#### WHAT NEEDS TO BE DONE
Using the page excerpt on fitting a line with NumPy Polyfit, answer these questions.
1. Which expression is used to calculate b from a and the means of x and y?
2. What three arguments does the polyfit function accept?
3. Under the heading "Plotting the Results in Python", what two things are to be plotted together?

#### PAGE EXCERPT
Fitting a Model Using NumPy Polyfit

NumPy Polyfit can also be used to create a line of best fit for linear regression with one variable.

Recall the calculation for the line of best fit:

import numpy as np

from numpy import mean

x = np.array(range(1, 14))

y = np.array([2, 8, 8, 18, 25, 21, 32, 44, 32, 48, 61, 45, 62])

a = (mean(x)*mean(y) - mean(x*y)) / (mean(x) ** 2 - mean( x ** 2 ))

4.857142857142859

b = mean(y) - a*mean(x)

-2.7692307692307843

The equation for finding the coefficients a and b is quite long. Fortunately, numpy.polyfit performs these calculations to find the coefficients of the line of best fit. The polyfit function accepts three arguments: the array of x values, the array of y values, and the degree of polynomial to look for. As we are looking for a straight line, the highest power of x is 1 in the polynomial:

import numpy as np

x = np.array(range(1, 14))

y = np.array([2, 8, 8, 18, 25, 21, 32, 44, 32, 48, 61, 45, 62])

[a, b] = np.polyfit(x, y, 1)

[4.857142857142858, -2.769230769230769]

Plotting the Results in Python

Suppose you have a set of data points and a regression line. Our task is to plot the points and the line together so that we can see the results with our own eyes.

#### DATA EXCERPT

First-principles data

* ordered Mo0.5W0.5Pt2Si3 in Pm, no. 6: DFT (PBEsol) average volume per atom 14.6 A^3/atom
* HfPdMn in I4mm: DFT (PBEsol) average volume per atom 16.1 A^3/atom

#### ANSWER AREA
1. The expression is mean(y) - a*mean(x).
2. It accepts the array of x values, the array of y values, and the degree of polynomial to look for.
3. The data points and the regression line are to be plotted together.